* **Work task A**
According to the text on robot movement planning, which convention is used to derive the kinematic model of the robot?
* **Work task B**
From the text on robot movement planning, list the four entries in the last column of the transformation matrix, going from top to bottom.

═════ Page text ═════

Robot movement planning for obstacle avoidance using reinforcement learning

Table of Contents

Robot kinematic model

In this work, we employ a standard 6-degree-of-freedom industrial manipulator³⁰ as our experimental platform. The kinematic model of the robot is derived using the standard Denavit–Hartenberg (DH) convention. According to this convention, each joint is assigned a coordinate frame, enabling the definition of spatial transformations between consecutive joints.

Using these DH parameters, we calculate the forward kinematics to determine the robot configuration. Each transformation matrix ${}^{i-1}\mathbf{T}{i}$ from joint $i-1$ to joint i is defined as

$$\begin{aligned} {}^{i-1}\mathbf{T}_{i} = \begin{bmatrix} \cos \theta _i & \quad -\sin \theta _i \cos \alpha _i & \quad \sin \theta _i \sin \alpha _i & \quad a_i \cos \theta _i \\ \sin \theta _i & \quad \cos \theta _i \cos \alpha _i & \quad -\cos \theta _i \sin \alpha _i & \quad a_i \sin \theta _i \\ 0 & \quad \sin \alpha _i & \quad \cos \alpha _i & \quad d_i \\ 0 & \quad 0 & \quad 0 & \quad 1 \end{bmatrix}. \end{aligned}$$

(1)

═════ Entries provided ═════

Relaxed structures: BaPt2Al2

In BaPt2Al2, one Al atom in 12 (4-fold site) was replaced by Zn, Sn or Hg. All runs used one cell of 30 atoms, in which the atoms and the lattice relaxed.

BaPt2Al2 (Cmme), relaxed in r2SCAN:
{"group": "Cmme", "cell": {"a": 6.188, "b": 6.484, "c": 10.482}, "sites": [["Al", "4b", 0.25, 0, 0.5], ["Al", "4g", 0, 0.25, 0.1135], ["Ba", "4g", 0, 0.25, 0.7547], ["Pt", "4a", 0.25, 0, 0], ["Pt", "4g", 0, 0.25, 0.3756]]}

BaPt2Al2 (Cmme), relaxed in PBEsol:
{"group": "Cmme", "cell": {"a": 6.153, "b": 6.409, "c": 10.374}, "sites": [["Al", "4b", 0.25, 0, 0.5], ["Al", "4g", 0, 0.25, 0.1169], ["Ba", "4g", 0, 0.25, 0.755], ["Pt", "4a", 0.25, 0, 0], ["Pt", "4g", 0, 0.25, 0.374]]}

Zn substituting for Al (4-fold site) in BaPt2Al2 (Cmme), 1 in 12, relaxed in r2SCAN:
{"group": "C222", "cell": {"a": 6.217, "b": 19.415, "c": 10.438}, "sites": [["Al", "2c", 0, 0.5, 0.5], ["Al", "4h", 0, 0.167, 0.5], ["Al", "4h", 0, 0.3324, 0.5], ["Al", "4k", 0.25, 0.25, 0.8858], ["Al", "8l", 0.2481, 0.4166, 0.1139], ["Ba", "4k", 0.25, 0.25, 0.2449], ["Ba", "8l", 0.2467, 0.0826, 0.7525], ["Pt", "2a", 0, 0, 0], ["Pt", "2b", 0, 0.5, 0], ["Pt", "4g", 0, 0.1662, 0], ["Pt", "4g", 0, 0.3331, 0], ["Pt", "4k", 0.25, 0.25, 0.6252], ["Pt", "8l", 0.2427, 0.4143, 0.3739], ["Zn", "2d", 0, 0, 0.5]]}

Zn substituting for Al (4-fold site) in BaPt2Al2 (Cmme), 1 in 12, relaxed in PBEsol:
{"group": "C222", "cell": {"a": 6.181, "b": 19.127, "c": 10.365}, "sites": [["Al", "2c", 0, 0.5, 0.5], ["Al", "4h", 0, 0.1665, 0.5], ["Al", "4h", 0, 0.3326, 0.5], ["Al", "4k", 0.25, 0.25, 0.8824], ["Al", "8l", 0.2483, 0.4165, 0.1169], ["Ba", "4k", 0.25, 0.25, 0.245], ["Ba", "8l", 0.247, 0.0825, 0.7528], ["Pt", "2a", 0, 0, 0], ["Pt", "2b", 0, 0.5, 0], ["Pt", "4g", 0, 0.1664, 0], ["Pt", "4g", 0, 0.333, 0], ["Pt", "4k", 0.25, 0.25, 0.6262], ["Pt", "8l", 0.2435, 0.4147, 0.3724], ["Zn", "2d", 0, 0, 0.5]]}

Sn substituting for Al (4-fold site) in BaPt2Al2 (Cmme), 1 in 12, relaxed in r2SCAN:
{"group": "C222", "cell": {"a": 6.286, "b": 19.509, "c": 10.398}, "sites": [["Al", "2c", 0, 0.5, 0.5], ["Al", "4h", 0, 0.1691, 0.5], ["Al", "4h", 0, 0.3314, 0.5], ["Al", "4k", 0.25, 0.25, 0.8873], ["Al", "8l", 0.2473, 0.4164, 0.1137], ["Ba", "4k", 0.25, 0.25, 0.2429], ["Ba", "8l", 0.248, 0.0841, 0.7561], ["Pt", "2a", 0, 0, 0], ["Pt", "2b", 0, 0.5, 0], ["Pt", "4g", 0, 0.1661, 0], ["Pt", "4g", 0, 0.3325, 0], ["Pt", "4k", 0.25, 0.25, 0.6271], ["Pt", "8l", 0.2382, 0.4122, 0.3719], ["Sn", "2d", 0, 0, 0.5]]}

Sn substituting for Al (4-fold site) in BaPt2Al2 (Cmme), 1 in 12, relaxed in PBEsol:
{"group": "C222", "cell": {"a": 6.211, "b": 19.394, "c": 10.306}, "sites": [["Al", "2c", 0, 0.5, 0.5], ["Al", "4h", 0, 0.1688, 0.5], ["Al", "4h", 0, 0.331, 0.5], ["Al", "4k", 0.25, 0.25, 0.8847], ["Al", "8l", 0.2477, 0.4165, 0.1166], ["Ba", "4k", 0.25, 0.25, 0.2426], ["Ba", "8l", 0.2483, 0.0842, 0.7563], ["Pt", "2a", 0, 0, 0], ["Pt", "2b", 0, 0.5, 0], ["Pt", "4g", 0, 0.1662, 0], ["Pt", "4g", 0, 0.3328, 0], ["Pt", "4k", 0.25, 0.25, 0.6284], ["Pt", "8l", 0.2382, 0.4123, 0.371], ["Sn", "2d", 0, 0, 0.5]]}

Hg substituting for Al (4-fold site) in BaPt2Al2 (Cmme), 1 in 12, relaxed in r2SCAN:
{"group": "C222", "cell": {"a": 6.243, "b": 19.672, "c": 10.382}, "sites": [["Al", "2c", 0, 0.5, 0.5], ["Al", "4h", 0, 0.1695, 0.5], ["Al", "4h", 0, 0.3294, 0.5], ["Al", "4k", 0.25, 0.25, 0.8878], ["Al", "8l", 0.2463, 0.4166, 0.1128], ["Ba", "4k", 0.25, 0.25, 0.2415], ["Ba", "8l", 0.2454, 0.0833, 0.7536], ["Hg", "2d", 0, 0, 0.5], ["Pt", "2a", 0, 0, 0], ["Pt", "2b", 0, 0.5, 0], ["Pt", "4g", 0, 0.1656, 0], ["Pt", "4g", 0, 0.3329, 0], ["Pt", "4k", 0.25, 0.25, 0.628], ["Pt", "8l", 0.23, 0.4094, 0.3701]]}

Hg substituting for Al (4-fold site) in BaPt2Al2 (Cmme), 1 in 12, relaxed in PBEsol:
{"group": "C222", "cell": {"a": 6.2, "b": 19.372, "c": 10.333}, "sites": [["Al", "2c", 0, 0.5, 0.5], ["Al", "4h", 0, 0.1682, 0.5], ["Al", "4h", 0, 0.3295, 0.5], ["Al", "4k", 0.25, 0.25, 0.8842], ["Al", "8l", 0.2466, 0.4164, 0.1152], ["Ba", "4k", 0.25, 0.25, 0.2421], ["Ba", "8l", 0.2458, 0.0831, 0.7541], ["Hg", "2d", 0, 0, 0.5], ["Pt", "2a", 0, 0, 0], ["Pt", "2b", 0, 0.5, 0], ["Pt", "4g", 0, 0.166, 0], ["Pt", "4g", 0, 0.3325, 0], ["Pt", "4k", 0.25, 0.25, 0.6285], ["Pt", "8l", 0.2307, 0.41, 0.3686]]}

Relaxed structures: Ru4Pt

The amount of Pd in Ru4Pt was varied, by putting it in place of one Pt atom in cells of 40 and 20 atoms. In each cell the atoms and the lattice relaxed.

Ru4Pt (P63/mmc), relaxed in PBEsol (our DFT code):
{"group": "P6_3/mmc", "cell": {"a": 2.704, "c": 21.596}, "sites": [["Pt", "2c", "1/3", "2/3", 0.25], ["Ru", "4f", "1/3", "2/3", 0.0491], ["Ru", "4f", "1/3", "2/3", 0.6452]]}

Ru4Pt (P63/mmc), relaxed in LDA (VASP):
{"group": "P6_3/mmc", "cell": {"a": 2.689, "c": 21.469}, "sites": [["Pt", "2c", "1/3", "2/3", 0.25], ["Ru", "4f", "1/3", "2/3", 0.049], ["Ru", "4f", "1/3", "2/3", 0.645]]}

Ru4Pt (P63/mmc), relaxed in r2SCAN+SOC (our DFT code):
{"group": "P6_3/mmc", "cell": {"a": 2.717, "c": 21.689}, "sites": [["Pt", "2c", "1/3", "2/3", 0.25], ["Ru", "4f", "1/3", "2/3", 0.0491], ["Ru", "4f", "1/3", "2/3", 0.645]]}

Ru4Pt (P63/mmc), relaxed in HSE06 (our DFT code):
{"group": "P6_3/mmc", "cell": {"a": 2.7, "c": 21.534}, "sites": [["Pt", "2c", "1/3", "2/3", 0.25], ["Ru", "4f", "1/3", "2/3", 0.0488], ["Ru", "4f", "1/3", "2/3", 0.6441]]}

Pd substituting for Pt in Ru4Pt (P63/mmc), 12.5% Pd, relaxed in r2SCAN (our DFT code):
{"group": "P-6m2", "cell": {"a": 5.431, "c": 21.691}, "sites": [["Pd", "1b", 0, 0, 0.5], ["Pt", "1c", "1/3", "2/3", 0], ["Pt", "3j", 0.3333, 0.1667, 0], ["Pt", "3k", 0.5, 0.0001, 0.5], ["Ru", "2g", 0, 0, 0.1053], ["Ru", "2g", 0, 0, 0.2994], ["Ru", "2h", "1/3", "2/3", 0.2012], ["Ru", "2h", "1/3", "2/3", 0.3957], ["Ru", "6n", 0.0002, 0.5001, 0.1052], ["Ru", "6n", 0.0004, 0.5002, 0.2993], ["Ru", "6n", 0.3331, 0.1666, 0.201], ["Ru", "6n", 0.3333, 0.1666, 0.3949]]}

Pd substituting for Pt in Ru4Pt (P63/mmc), 12.5% Pd, relaxed in PBEsol (our DFT code):
{"group": "P-6m2", "cell": {"a": 5.406, "c": 21.584}, "sites": [["Pd", "1b", 0, 0, 0.5], ["Pt", "1c", "1/3", "2/3", 0], ["Pt", "3j", 0.3333, 0.1667, 0], ["Pt", "3k", 0.5, 0.0001, 0.5], ["Ru", "2g", 0, 0, 0.105], ["Ru", "2g", 0, 0, 0.2995], ["Ru", "2h", "1/3", "2/3", 0.2012], ["Ru", "2h", "1/3", "2/3", 0.3961], ["Ru", "6n", 0.0002, 0.5001, 0.1048], ["Ru", "6n", 0.0003, 0.5002, 0.2993], ["Ru", "6n", 0.3332, 0.1666, 0.201], ["Ru", "6n", 0.3332, 0.1666, 0.3953]]}

Pd substituting for Pt in Ru4Pt (P63/mmc), 12.5% Pd, relaxed in r2SCAN+SOC (our DFT code):
{"group": "P-6m2", "cell": {"a": 5.432, "c": 21.681}, "sites": [["Pd", "1b", 0, 0, 0.5], ["Pt", "1c", "1/3", "2/3", 0], ["Pt", "3j", 0.3333, 0.1667, 0], ["Pt", "3k", 0.5, 0.0001, 0.5], ["Ru", "2g", 0, 0, 0.1052], ["Ru", "2g", 0, 0, 0.2994], ["Ru", "2h", "1/3", "2/3", 0.2012], ["Ru", "2h", "1/3", "2/3", 0.3959], ["Ru", "6n", 0.0002, 0.5001, 0.105], ["Ru", "6n", 0.0005, 0.5002, 0.2993], ["Ru", "6n", 0.3332, 0.1666, 0.201], ["Ru", "6n", 0.3333, 0.1666, 0.3949]]}

Pd substituting for Pt in Ru4Pt (P63/mmc), 12.5% Pd, relaxed in HSE06 (our DFT code) (doubtful: differences from other cells or methods may come from unequal k-meshes, smearings or other settings):
{"group": "P-6m2", "cell": {"a": 5.396, "c": 21.554}, "sites": [["Pd", "1b", 0, 0, 0.5], ["Pt", "1c", "1/3", "2/3", 0], ["Pt", "3j", 0.3334, 0.1667, 0], ["Pt", "3k", 0.5, 0.0001, 0.5], ["Ru", "2g", 0, 0, 0.106], ["Ru", "2g", 0, 0, 0.2992], ["Ru", "2h", "1/3", "2/3", 0.2016], ["Ru", "2h", "1/3", "2/3", 0.3951], ["Ru", "6n", 0.0003, 0.5002, 0.1058], ["Ru", "6n", 0.0006, 0.5003, 0.2989], ["Ru", "6n", 0.333, 0.1665, 0.2013], ["Ru", "6n", 0.3335, 0.1668, 0.3942]]}

Pd substituting for Pt in Ru4Pt (P63/mmc), 25% Pd, relaxed in r2SCAN (our DFT code):
{"group": "P-6m2", "cell": {"a": 2.714, "c": 43.387}, "sites": [["Pd", "1e", "2/3", "1/3", 0], ["Pt", "1f", "2/3", "1/3", 0.5], ["Pt", "2h", "1/3", "2/3", 0.2498], ["Ru", "2h", "1/3", "2/3", 0.0523], ["Ru", "2h", "1/3", "2/3", 0.1492], ["Ru", "2h", "1/3", "2/3", 0.3503], ["Ru", "2h", "1/3", "2/3", 0.4474], ["Ru", "2i", "2/3", "1/3", 0.1001], ["Ru", "2i", "2/3", "1/3", 0.1972], ["Ru", "2i", "2/3", "1/3", 0.3024], ["Ru", "2i", "2/3", "1/3", 0.3994]]}

Pd substituting for Pt in Ru4Pt (P63/mmc), 25% Pd, relaxed in PBEsol (our DFT code):
{"group": "P-6m2", "cell": {"a": 2.702, "c": 43.167}, "sites": [["Pd", "1e", "2/3", "1/3", 0], ["Pt", "1f", "2/3", "1/3", 0.5], ["Pt", "2h", "1/3", "2/3", 0.2497], ["Ru", "2h", "1/3", "2/3", 0.052], ["Ru", "2h", "1/3", "2/3", 0.1492], ["Ru", "2h", "1/3", "2/3", 0.3503], ["Ru", "2h", "1/3", "2/3", 0.4475], ["Ru", "2i", "2/3", "1/3", 0.1], ["Ru", "2i", "2/3", "1/3", 0.1973], ["Ru", "2i", "2/3", "1/3", 0.3022], ["Ru", "2i", "2/3", "1/3", 0.3994]]}

Pd substituting for Pt in Ru4Pt (P63/mmc), 25% Pd, relaxed in LDA (VASP):
{"group": "P-6m2", "cell": {"a": 2.686, "c": 42.9}, "sites": [["Pd", "1e", "2/3", "1/3", 0], ["Pt", "1f", "2/3", "1/3", 0.5], ["Pt", "2h", "1/3", "2/3", 0.2496], ["Ru", "2h", "1/3", "2/3", 0.0519], ["Ru", "2h", "1/3", "2/3", 0.149], ["Ru", "2h", "1/3", "2/3", 0.3502], ["Ru", "2h", "1/3", "2/3", 0.4474], ["Ru", "2i", "2/3", "1/3", 0.0998], ["Ru", "2i", "2/3", "1/3", 0.1971], ["Ru", "2i", "2/3", "1/3", 0.3022], ["Ru", "2i", "2/3", "1/3", 0.3994]]}

Pd substituting for Pt in Ru4Pt (P63/mmc), 25% Pd, relaxed in r2SCAN+SOC (our DFT code):
{"group": "P-6m2", "cell": {"a": 2.715, "c": 43.367}, "sites": [["Pd", "1e", "2/3", "1/3", 0], ["Pt", "1f", "2/3", "1/3", 0.5], ["Pt", "2h", "1/3", "2/3", 0.2498], ["Ru", "2h", "1/3", "2/3", 0.0523], ["Ru", "2h", "1/3", "2/3", 0.1493], ["Ru", "2h", "1/3", "2/3", 0.3503], ["Ru", "2h", "1/3", "2/3", 0.4475], ["Ru", "2i", "2/3", "1/3", 0.1001], ["Ru", "2i", "2/3", "1/3", 0.1973], ["Ru", "2i", "2/3", "1/3", 0.3024], ["Ru", "2i", "2/3", "1/3", 0.3995]]}

Pd substituting for Pt in Ru4Pt (P63/mmc), 25% Pd, relaxed in HSE06 (our DFT code):
{"group": "P-6m2", "cell": {"a": 2.699, "c": 43.063}, "sites": [["Pd", "1e", "2/3", "1/3", 0], ["Pt", "1f", "2/3", "1/3", 0.5], ["Pt", "2h", "1/3", "2/3", 0.2499], ["Ru", "2h", "1/3", "2/3", 0.0529], ["Ru", "2h", "1/3", "2/3", 0.1492], ["Ru", "2h", "1/3", "2/3", 0.3505], ["Ru", "2h", "1/3", "2/3", 0.447], ["Ru", "2i", "2/3", "1/3", 0.1004], ["Ru", "2i", "2/3", "1/3", 0.1969], ["Ru", "2i", "2/3", "1/3", 0.3029], ["Ru", "2i", "2/3", "1/3", 0.3993]]}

═════

* **Your response A**
The standard Denavit–Hartenberg (DH) convention.

* **Your response B**
- $a_i \cos \theta _i$
- $a_i \sin \theta _i$
- $d_i$
- $1$